> [What is expected]: All lines from the one containing "GGA-PBEsol gives Ge2Si3C2" through the final line of the material below must appear exactly as they are, with nothing else.

> [Source data]:
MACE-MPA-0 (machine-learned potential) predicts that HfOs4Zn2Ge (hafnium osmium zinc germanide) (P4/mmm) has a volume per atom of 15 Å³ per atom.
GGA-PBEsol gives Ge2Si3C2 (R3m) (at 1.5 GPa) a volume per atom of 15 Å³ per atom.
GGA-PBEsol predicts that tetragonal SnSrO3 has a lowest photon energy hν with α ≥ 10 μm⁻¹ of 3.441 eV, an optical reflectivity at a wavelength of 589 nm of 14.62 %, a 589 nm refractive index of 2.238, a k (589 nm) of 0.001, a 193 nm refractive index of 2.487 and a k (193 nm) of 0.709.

> [Answer space]:
GGA-PBEsol gives Ge2Si3C2 (R3m) (at 1.5 GPa) a volume per atom of 15 Å³ per atom.
GGA-PBEsol predicts that tetragonal SnSrO3 has a lowest photon energy hν with α ≥ 10 μm⁻¹ of 3.441 eV, an optical reflectivity at a wavelength of 589 nm of 14.62 %, a 589 nm refractive index of 2.238, a k (589 nm) of 0.001, a 193 nm refractive index of 2.487 and a k (193 nm) of 0.709.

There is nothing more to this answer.